“No, there was no guarantee at that time that the place would ever become the western metropolis. The town had plenty of ambition and pluck; but the possibilities of greatness were hardly visible.”
It is interesting to note in this connection that the story of Mr. Field’s progress is a wonderfully close index of Chicago’s marvelous growth. An almost exact parallel may be drawn between the career of the individual and the growth of the town. Chicago was organized in 1837, two years after Mr. Field was born on the far-off farm in New England, and the place then had a population of a little more than four thousand. In 1856, when Mr. Field, fully equipped for a successful mercantile career, became a resident of the future metropolis of the west, the population had grown to little more than eighty-four thousand. Mr. Field’s prosperity advanced in strides parallel to those of the city; with Chicago he was stricken but not crushed by the great fire of 1871, and with Chicago he advanced again to higher achievement and far greater prosperity than before the calamity.
“What were your equipments for success when you started as a clerk here in Chicago, in 1856?”
“Health, sound principles, I hope, and ambition,” answered Mr. Field.
“And brains,” I suggested; but he only smiled.
“What were the conditions here?”
“Well, merit did not have to wait for dead men’s shoes in a growing town, of course. Good qualities were usually promptly discovered, and men were pushed forward rapidly.”

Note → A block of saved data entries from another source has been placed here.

Calculated properties

Fe-Co-Al compound Fe<sub>2</sub>Co<sub>2</sub>Al<sub>7</sub> [C2/m, #12] | DFT-r2SCAN | bulk elastic modulus 137 GPa
Gd2CoSn6 [Cmmm] | DFT-r2SCAN | bulk elastic modulus 67 GPa
A15 Nb<sub>3</sub>Si [Pm-3n, #223] | DFT-PBEsol | bulk elastic modulus 193 GPa
CoAgPO<sub>4</sub> [P-1, #2] | r²SCAN+U | bulk elastic modulus 92 GPa
Tb<sub>5</sub>BS<sub>4</sub> [I4/m, #87] | r²SCAN+rVV10 | bulk elastic modulus 99 GPa
NpO2F2 [R-3m] | r²SCAN+rVV10 | bulk elastic modulus 44 GPa
AgSbTe2 [P4/mmm] | r²SCAN+rVV10 | bulk elastic modulus 60 GPa; vs measured: AgSbTe2 (rocksalt (B1), disordered Ag/Sb, Fm-3m): bulk modulus = 45 GPa (powder, 300 K, high-pressure X-ray diffraction)
Er3NiGaS7 [P63] | r²SCAN+rVV10 | bulk elastic modulus 74 GPa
First-principles data

ordered Hf<sub>0.5</sub>Zr<sub>0.25</sub>Ti<sub>0.25</sub>O<sub>2</sub> (Pmm2, No. 25)
functional: GGA-PBEsol
remark: doubtful: it includes the strain energy of another functional's geometry
formation energy: -3.43 eV per atom

Ti<sub>3</sub>GaN<sub>4</sub> (Pm-3m, No. 221)
functional: GGA-PBE
density: 5.725 g/cm³
mean distance to the nearest neighbour: 2.137 Å
lattice constant a: 4.275 Å
mean distance from the Ga site to its 6 nearest neighbours: 2.137 Å

SrPbTiSnSe6 (F-43m)
functional: r²SCAN
calculated band gap: 0.00 eV

ZrSi<sub>2</sub>N<sub>4</sub> (R3m, No. 160)
functional: GFN1-xTB (tight binding)
remark: doubtful: it relaxed to a cell whose proportions differ from the given one's by over 8%
hole mass (harmonic mean over directions): 2.079 m_e

Si<sub>2</sub>GeO<sub>6</sub> (C2, No. 5), -1.5% biaxial strain in the (001) plane
functional: HSE06@PBE
calculated smallest direct gap: 6.697 eV

Cs<sub>2</sub>YAsSe (P-6m2, No. 187), +2% biaxial strain in the (0001) plane
functional: SevenNet-l3i5+D3(BJ) (machine-learned potential)
energy relative to the unstrained cell: 7.622 meV/atom
mean in-plane stress, positive in tension: 1.323 GPa

ordered Si<sub>0.5</sub>Ge<sub>0.125</sub>Sn<sub>0.375</sub> (P2, No. 3), +3% uniaxial strain along [010], other dimensions held
functional: GGA-PBEsol
calculated band gap: 0.00 eV

ordered SnSe<sub>0.4</sub>Te<sub>0.6</sub> (R-3m, No. 166)
functional: GGA-PBEsol
volume: 29.1 Å³ per atom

DFT results

low-density amorphous InGaZnO₄ (5.24 g/cm³), Ga atom (bonded to 4 O; 3.39 Å from the defect) at interstitial H (charge -1; as H on metal; nearest metals Ga at 1.6 Å, Zn at 2.4 Å, Zn at 2.4 Å, Zn at 2.8 Å and In at 3.0 Å) by r²SCAN (remark: such values missed their lab check; a learned potential made the glass; usually not the lowest form at this charge) -> ⁷¹Ga quadrupole coupling constant (C_Q) 8.9 MHz, asymmetry parameter of the nuclear quadrupole interaction 0.14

Calculated properties

At the r²SCAN+rVV10 level, N substituting for O (next to 2 H) in H2FePO5 (C2/c) (10% N) (remark: not the ground state) shows a net spin moment of the cell of 9 μB and a largest spin moment on one atom of 3.825 μB.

## SnSiO4 (P2_1/c, monoclinic)
DFT (PBE) results
volume: 10.1 Å³/atom

## WCo3Si4 (R3)
optB88-vdW results
remark: doubtful: it includes the strain energy of another functional's geometry
formation energy: -0.25 eV/atom

## monoclinic lanthanum tantalate (P2_1/c, monoclinic), uniaxial ε_[010] = +1%, ε⊥ = 0
DFT-LDA results
computed band gap: 3.40 eV

## ScCu2 (I4/mmm, tetragonal)
PET-OMAD-S (machine-learned potential) results
lowest optical phonon at the zone centre (negative if imaginary): 163.3 cm⁻¹

## MgHfTa2O8 (P2, monoclinic), fixed MgTiTa2O8 cell
MACE-MPA-0 (machine-learned potential) results
shear modulus (Hill average): 78.96 GPa
Young's modulus (Hill average): 207.2 GPa
Poisson's ratio (Hill average): 0.312
longitudinal speed of sound in a polycrystal: 5.856 km/s
transverse speed of sound in a polycrystal: 3.061 km/s
elastic Debye temperature: 453.3 K

## 6H-zinc sulphide, uniaxial [0001] strain of -3%
PET-OMAD-S (machine-learned potential) results
energy relative to the unstrained cell: 6.651 meV/atom
uniaxial stress, positive in tension: -3.650 GPa

## ZnGa2S2Se2 (C2, monoclinic)
DFT (PBEsol) results
formation energy: -0.68 eV/atom

## GaAlP2 (P3m1, trigonal), pressurized to 20 GPa
DFT-LDA results
lattice constant a: 3.608 Å
lattice constant c: 5.978 Å
density: 3.909 g/cm³
mean distance to the nearest neighbour: 2.218 Å
shortest distance from Al to its first shell of neighbours: 2.219 Å
longest distance from Al to its first shell of neighbours: 2.232 Å

## VN (P4/nmm)
DFT (PBE) results
lattice constant a: 2.877 Å
lattice constant c: 4.232 Å
density: 6.158 g/cm³
mean distance to the nearest neighbour: 2.044 Å
shortest distance from N to its first shell of neighbours: 2.044 Å
longest distance from N to its first shell of neighbours: 2.177 Å
experimental value: VN (cubic, Fm-3m): density = 6.11 g/cm³

## tetratantalum hafnium pentacarbide (C2/m, monoclinic), +3% shear deformation between [010] and [001]
optB88-vdW results
density of states within about 0.2 eV of the Fermi level: 0.278 states/eV per atom

## stannite-type CZTS, +0.75% equibiaxial strain in (110)
DFT (PBEsol) results
volume: 19.6 Å³/atom
experimental value: unstrained Cu2ZnSnS4 (I-4): volume = 20.02 Å³/atom (293 K, diffraction)

## LiAg3Cl4 (C2/m, monoclinic)
DFT (PBE) results
bulk modulus: 39 GPa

DFT results

According to DFT (PBE), Ga1 In1 Sb2 (P3m1, trigonal) (+2% [1-100] uniaxial strain) has an average volume per atom of 33.6 Å³/atom.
PET-OMat-S (machine-learned potential) predicts that a neutral W vacancy in WRuNi2 in P4/mmm (32-atom cell, from the pure elements) has a defect formation energy of 1.5 eV. HSE06 gives the neutral point defect Ba_Ca (next to 12 Al, 3 Ba and 1 Ca) in BaCa3Al8 in R3m (48-atom cell, from the pure elements) (remark: doubtful: it includes the strain energy of another functional's geometry) a defect formation energy of 0.3 eV. HSE06 gives the neutral point defect V_Sb (4-fold site) in HfZr2Pt4Sb4 in I-42m (33-atom cell, from the pure elements) (remark: doubtful: it includes the strain energy of another functional's geometry) a defect formation energy of 4.6 eV. r2SCAN predicts that the neutral point defect V_N in a sheet of GaBNP (32-atom cell, from the pure elements) (remark: doubtful: it includes the strain energy of another functional's geometry) has a defect formation energy of 3.7 eV. HSE06 predicts that a neutral Si vacancy (site 3 of 4) in Si4C in C2/m (30-atom cell, Si-rich) (remark: doubtful: it includes the strain energy of another functional's geometry) has a defect formation energy of 1.7 eV. r2SCAN predicts that the neutral point defect V_Sc (14-fold site) in Sc4Au3Ge in R-3m (32-atom cell, from the pure elements) has a defect formation energy of 1.8 eV. PBEsol gives the neutral point defect V_Cd (next to 1 Se and 3 Te) in Cd3ZnSeTe3 in Pm (32-atom cell, from the pure elements) a defect formation energy of 2.4 eV. r2SCAN+rVV10 predicts that a neutral Bi vacancy (site 1 of 2) in RbKSn2Bi2 in P3m1 (24-atom cell, from the pure elements) (remark: doubtful) has a defect formation energy of 2.0 eV. LDA gives the neutral point defect Sc_Y in YScIn2N4 in Cmmm (32-atom cell, from the pure elements) (remark: doubtful: it includes the strain energy of another functional's geometry) a defect formation energy of 0.0 eV. PET-OMAD-S (machine-learned potential) predicts that the neutral point defect V_S (next to 1 Hf, 1 Sn and 1 Zr) in HfZrSn2S8 in C2/m (24-atom cell, from the pure elements) has a defect formation energy of 1.7 eV. r2SCAN gives the neutral point defect V_Ga in Hf5Ga2Sb in Fmmm (32-atom cell, from the pure elements) a defect formation energy of 2.9 eV. r2SCAN predicts that the neutral point defect Ag_i in potassium tetrafluoroargentate (KAgF4) in I4/mcm (24-atom cell, from the pure elements) has a defect formation energy of 0.0 eV. PET-OMat-S (machine-learned potential) predicts that the neutral point defect V_Sn (4-fold site) in LaPdAgSn2 in P4/nmm (30-atom cell, from the pure elements) has a defect formation energy of 1.8 eV. r2SCAN predicts that the neutral point defect Ti_Zn (next to 3 Ti and 8 Zn) in TiZn6 in R-3m (28-atom cell, Zn-rich) has a defect formation energy of 1.8 eV. r2SCAN+D3(BJ) gives the neutral point defect V_Sn (site 1 of 2) in Ti2Sn2SSe7 in P3m1 (36-atom cell, from the pure elements) a defect formation energy of 4.7 eV. r2SCAN gives the neutral point defect V_Cl in calcium nitride chloride (Ca2NCl) in P6_3/mmc (32-atom cell, from the pure elements) a defect formation energy of 5.0 eV.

“How long did you remain a clerk?”
“Only four years. In 1860, I was made a partner, and in 1865, there was a partial reorganization, and the firm consisted after that of Mr. Leiter, Mr. Palmer and myself (Field, Palmer & Leiter). Two years later Mr. Palmer withdrew, and until 1881 the style of the firm was Field, Leiter & Co. Mr. Leiter retired in that year, and since then it has been as at present: (Marshall Field & Co.)